Highlights
Grayscale Digital Large Cap Fund (GDLC) gets greenlight to list and trade by the U.S. Securities and Exchange Commission (SEC). The fund holding Bitcoin (BTC), Ethereum (ETH), XRP, Solana (SOL), and Cardano (ADA) was approved a few months ago, but the commission held back its listing.
US SEC approves the listing and trading of Grayscale Digital Large Cap Fund (GDLC), holding the top 5 crypto assets, on NYSE Arca, according to an official announcement by SEC on September 17.
The approval enables investors to get exposure to Bitcoin (BTC), Ethereum (ETH), XRP, Solana (SOL), and Cardano (ADA) via the regulated offering. The fund is expected to list and trade on NYSE Arca this month.
Bitcoin makes up over 72% of the fund’s holdings. Ethereum follows with over 17% weightage, while XRP, Solana, and Cardano each have smaller allocations of 5.62%, 4.03%, and 1%, respectively. Recently, the fund reduced its BTC weightage to increase allocation in ETH, XRP, SOL, and ADA.
ETF expert Nate Geraci hailed Grayscale for laying the groundwork for crypto ETFs with its lawsuit, pushing Gary Gensler-era SEC to approve spot ETFs. This paves the way for future multi-asset crypto ETFs.
It’s noteworthy the Crypto ETF Rule leans heavily on whether an asset has futures contract trading on surveilled/regulated venue. Ties into crux of Grayscale lawsuit.
In July, the SEC put a stay order on Grayscale Digital Large Cap Fund, citing the need to review the delegated action. This came just a day after the SEC approved the GDLC, delaying its listing and trading on NYSE Arca.
The SEC passed generic listing standards for crypto ETFs today, reducing the approval timeline from 240 to 75 days. The exchanges can now list and trade commodity-based trust shares of eligible spot commodities, including digital assets, without submitting a 19b-4 form.
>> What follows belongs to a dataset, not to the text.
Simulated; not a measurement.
{"material": "PtSi on GaSb(110)", "family": "semiconductors under one contact", "design": {"semiconductor": "GaSb", "face": "(110)", "contact": "PtSi"}, "name": "PtSi on GaSb(110)", "semiconductor": "GaSb", "semiconductor_face": "(110)", "contact": "PtSi", "contact_structure": "MnP type", "contact_space_group": "Pnma", "spin": "none, so any magnetic order is left out", "terminating_element": null, "segregated_element": null, "method": "Periodic cells of alternating semiconductor and contact, each with two interfaces and its own orientation of the contact, which takes the strain. The learned potential PET-MAD chose each cell's endings and arrangement. Our DFT code then relaxed all but the semiconductor's middle in r²SCAN (PAW, 480 eV). A barrier joins r²SCAN's Fermi level to the bulk's HSE06 band edges through the electrostatic potential in that middle, with spin–orbit coupling in the valence edge. It and the interface energy are means of the cell's two interfaces. The interface energy is against the bulk semiconductor and the strained contact, whose strain energy is the learned potential's, at the chemical potentials given, which are in the middle of any range that is left free, and against the pure element for any added atoms. That with no reservoir has each cell at the potentials that favour it least, of those that the two crystals allow. A relaxation has settled once its forces are under 0.12 eV/Å and the next step promises under 0.03 eV, or once they are under 0.35 eV/Å and two steps have gained under 0.03 eV.", "check_against_measurements": {"summary": "The calculated electron barriers were compared with 84 published values, for cleanly laid metals and a few silicides on 16 semiconductors, and their difference between two semiconductors under one contact was 0.42 eV off (root mean square), or 0.38 eV without two partly finished cases. Diamond, SiC, GaN and ZnO were then set aside, as their barriers had been 0.6 to 1.2 eV off in separate checks of changing the contact, and on the other eleven it was 0.30 eV off, against 0.58 eV for predicting none, with barriers that were 0.16 eV too low on average, and nearly 0.4 eV on ZnS, ZnTe and CdTe. The difference between two contacts on one III–V crystal was worse than predicting none, and so was that between two nitrides or other such compounds on Si or Ge. On Ge, counting a later comparison, six of the seven contacts that were calculated under 0.35 eV measure 0.49 to 0.60. The ordered alloys, InAs, GaSb, AlSb, AlP, BP, BAs, BeTe, CdSe, the polar faces of CdS, compound contacts on any of these but Si and Ge, hole barriers, interface energies and the effect of changing the face are unchecked.", "properties": {"electron barrier": {"bar": "missed, with an error in a change of 0.42 eV, against a bar of 0.40 and 1.50 for predicting no change, once two partly finished cases are counted", "least_change_taken_as_resolved": "0.45 eV"}}, "failed": {"a barrier's change between two contacts on one III–V crystal": "an error in a change of 0.22 eV, against a bar of 0.40 and 0.17 for predicting no change", "a barrier's change between two nitrides or other such compounds on Si or Ge": "an error in a change of 0.36 eV, against a bar of 0.40 and 0.26 for predicting no change"}}, "notes": ["every interface is clean and at 0 K; the search lets the outer 3 to 4 Å of each crystal mix, which for a reactive metal can take up most or all of the contact, as that may be only 11 Å thick", "the search is short and can miss the lowest arrangement, and the barriers have no image lowering or band bending", "the k-mesh is shifted to leave out the zone's centre, so states at a band's very edge aren't sampled; a negative barrier means that the Fermi level lies in the band, and its size is rough", "VASP supplied the band edges' small steps from the k-mesh to the true extrema, and the spin–orbit shift"], "caution": "Some of these results are doubtful; see the notes after them.", "electron_barrier_eV": 0.4, "hole_barrier_eV": 0.14, "hse06_band_gap_eV": 0.54, "interface_energy_J_per_m2": 0.44, "interface_energy_with_no_reservoir_J_per_m2": 0.95, "values_are": "means over the cells", "cells_without_a_result": 0, "barrier_standard_error_eV": 0.07, "barrier_standard_error_is": "from the 0.14 eV by which such a contact's cells usually scatter", "chemical_potentials_against_the_elements_eV": {"Ga": -0.23, "Sb": -0.23, "Pt": -0.69, "Si": -0.69}, "cells": [{"contact_face": "(100)", "contact_strains_percent": [3.1, -4.0], "area_angstrom2": 106.4, "formula": "Ga54Pt50Sb52Si40", "electron_barrier_eV": 0.3, "hole_barrier_eV": 0.23, "interface_energy_J_per_m2": 0.26, "rough_electron_barriers_at_the_semiconductors_upper_and_lower_faces_from_the_field_in_its_middle_eV": [0.13, 0.48], "k_mesh": [4, 2, 1], "largest_force_eV_per_angstrom": 0.089, "relaxation_settled": true, "thickest_mixed_layer_angstrom": 0.0, "contact_atoms": 90, "contact_atoms_over_3.6_angstrom_from_the_semiconductors": 60, "structure_from_the_learned_potential": {"lattice_angstrom": [[0.0, 6.132, 0.0], [-17.344, 0.0, 0.0], [8.66, 1.02, 40.997]], "species": ["Pt", "Pt", "Pt", "Pt", "Pt", "Pt", "Pt", "Pt", "Pt", "Pt", "Si", "Si", "Si", "Si", "Si", "Si", "Si", "Si", "Si", "Si", "Pt", "Pt", "Pt", "Pt", "Pt", "Pt", "Pt", "Pt", "Pt", "Pt", "Ga", "Sb", "Sb", "Sb", "Sb", "Ga", "Ga", "Ga", "Ga", "Ga", "Ga", "Sb", "Sb", "Ga", "Ga", "Sb", "Sb", "Sb", "Ga", "Ga", "Sb", "Sb", "Sb", "Ga", "Ga", "Ga", "Sb", "Sb", "Ga", "Ga", "Ga", "Sb", "Sb", "Sb", "Sb", "Sb", "Sb", "Ga", "Ga", "Ga", "Ga", "Sb", "Sb", "Sb", "Sb", "Ga", "Ga", "Ga", "Ga", "Sb", "Sb", "Sb", "Sb", "Ga", "Ga", "Ga", "Ga", "Sb", "Sb", "Sb", "Sb", "Ga", "Ga", "Ga", "Ga", "Sb", "Sb", "Sb", "Sb", "Ga", "Ga", "Ga", "Ga", "Sb", "Sb", "Sb", "Sb", "Ga", "Ga", "Ga", "Ga", "Ga", "Ga", "Ga", "Sb", "Ga", "Sb", "Sb", "Sb", "Sb", "Sb", "Sb", "Ga", "Sb", "Ga", "Ga", "Ga", "Ga", "Ga", "Ga", "Ga", "Sb", "Sb", "Sb", "Sb", "Ga", "Pt", "Pt", "Pt", "Pt", "Pt", "Pt", "Pt", "Pt", "Pt", "Pt", "Si", "Si", "Si", "Si", "Si", "Si", "Si", "Si", "Si", "Si", "Pt", "Pt", "Pt", "Pt", "Pt", "Pt", "Pt", "Pt", "Pt", "Pt", "Si", "Si", "Si", "Si", "Si", "Si", "Si", "Si", "Si", "Si", "Pt", "Pt", "Pt", "Pt", "Pt", "Pt", "Pt", "Pt", "Pt", "Pt", "Si", "Si", "Si", "Si", "Si", "Si", "Si", "Si", "Si", "Si"], "cartesian_positions_angstrom": [[-15.631, 3.562, -18.813], [-1.709, 3.563, -18.828], [0.007, 5.97, -18.776], [-5.159, 3.552, -18.642], [-12.166, 3.552, -18.622], [-3.455, 5.974, -18.702], [-13.873, 5.971, -18.685], [-8.66, 3.535, -18.561], [-6.899, 5.971, -18.603], [-10.425, 5.97, -18.594], [-15.638, 1.238, -17.702], [-1.692, 1.241, -17.716], [-8.658, 1.224, -17.511], [-5.143, 1.244, -17.558], [-12.177, 1.242, -17.541], [-17.331, 4.398, -16.906], [-3.367, 4.367, -16.857], [-13.948, 4.365, -16.839], [-10.393, 4.356, -16.736], [-6.918, 4.357, -16.744], [-15.679, 2.942, -16.007], [-1.644, 2.943, -16.018], [-3.346, 0.512, -15.929], [-13.98, 0.51, -15.92], [-6.937, 0.514, -15.858], [-10.383, 0.516, -15.854], [-17.342, 0.521, -15.958], [-5.104, 2.964, -15.84], [-12.214, 2.965, -15.826], [-8.657, 2.985, -15.746], [-8.658, 5.267, -14.443], [-5.096, 5.307, -14.371], [-12.222, 5.309, -14.364], [-1.616, 5.157, -14.316], [-15.719, 5.158, -14.314], [-14.02, 2.364, -14.125], [-6.88, 2.33, -14.093], [-3.3, 2.371, -14.133], [-10.43, 2.328, -14.087], [0.017, 2.083, -13.928], [-8.665, 5.922, -12.009], [-15.206, 1.506, -11.957], [-2.128, 1.499, -11.96], [-4.39, 0.05, -11.808], [-12.945, 0.053, -11.806], [-6.614, 1.487, -11.661], [-10.714, 1.485, -11.658], [0.003, 4.814, -10.073], [-15.315, 3.135, -9.794], [-2.02, 3.128, -9.797], [-4.297, 4.544, -9.74], [-13.035, 4.546, 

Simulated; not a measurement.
{"material": "amorphous Si₀.₉Ho₀.₁O₁.₉₅ on GaN", "family": "amorphous insulators on GaN and silicon carbide", "design": {"channel": "GaN", "host": "Si", "guest": "Ho", "share": 0.1, "nitrogen": 0}, "what": "one periodic stack of amorphous Si₀.₉Ho₀.₁O₁.₉₅ and GaN(0001), with two interfaces", "formula": "Ga120Ho4H18N120O87Si36", "method": "Quenched from the melt with the learned potential PET-MAD, and partly relaxed in r²SCAN (our DFT code) with the channel's inner planes held. The barriers use this stack's line-up, HSE06 edges for the channel, and dielectric-dependent PBE0 edges for the vibrating glass. The channel is two mirrored halves, whose backs are capped with hydrogen and face each other across a gap.", "check_against_measurements": {"summary": "Barriers for holes were compared with 18 photoemission values from three groups, mostly of simple oxides on GaN. A change of insulator within one group's values was 0.63 eV off, against 1.03 eV for predicting no change, but among the metal oxides alone it was hardly better than predicting no change. Barriers for electrons failed the same check (1.6 eV off, no better than no change), and oxynitrides, the interface's own dipole and the other properties are unchecked.", "properties": {"barrier for holes": {"bar": "missed, with an error in a change of 0.63 eV, where 0.5 was allowed and predicting no change gives 1.03", "least_change_taken_as_resolved": "0.65 eV"}}, "failed": {"barrier for electrons": "an error in a change of 1.63 eV, against a bar of 0.50 and 1.60 for predicting no change"}}, "known_limit": "Against 12 measured cases on GaN and SiC, ten of this method's conduction edges were within about 0.8 eV, as often high as low. MgO's was about 3 eV too low, and that of an oxide of Al and Ti 1.5 eV too high. So a change in the barrier for electrons between insulators was no better than predicting none. Where our DFT code holds a lanthanide's 4f shell in the core, it uses pslibrary's PAW files with an added f projector. That projector was set by agreement with VASP, so a repeat in VASP isn't wholly independent.", "caveats": ["The learned potential treated Ho as Y. DFT has Ho with its 4f shell in the core, so the edges leave out any 4f levels.", "By our own rule, a cell is partly crystallised if its cations' strongest Bragg peak is over half a perfect crystal's. Glassy ones have 0.15 to 0.4 of it, and some lie between.", "The hybrid's gaps of these glasses can miss those of real films by about 2 eV either way. Silica's is 9.9 eV against a measured 8.9 (Afanas'ev and Stesmans, 2000), and MgO's barriers on GaN are 2.3 eV for holes and 0.1 for electrons, against a measured 1.2 and 2.8 (Supardan and colleagues, 2019)."], "against_photoemission": "This very pair wasn't compared. In the check's SiO₂ on GaN, the barrier for holes is within 0.1 eV of the median of 2 series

Bloomberg ETF analysts Eric Balchunas and James Seyffart revealed 12-15 crypto assets eligible for ETF approval within 75 days. Also, they expect more than 100 crypto ETFs to launch in the next 12 months.
The SEC delayed many crypto ETFs as it was silently working with Nasdaq, NYSE, and Cboe exchanges to approve generic listing standards for crypto ETFs. Now, experts believe the existing crypto ETFs could get accelerated approval in the coming weeks or months.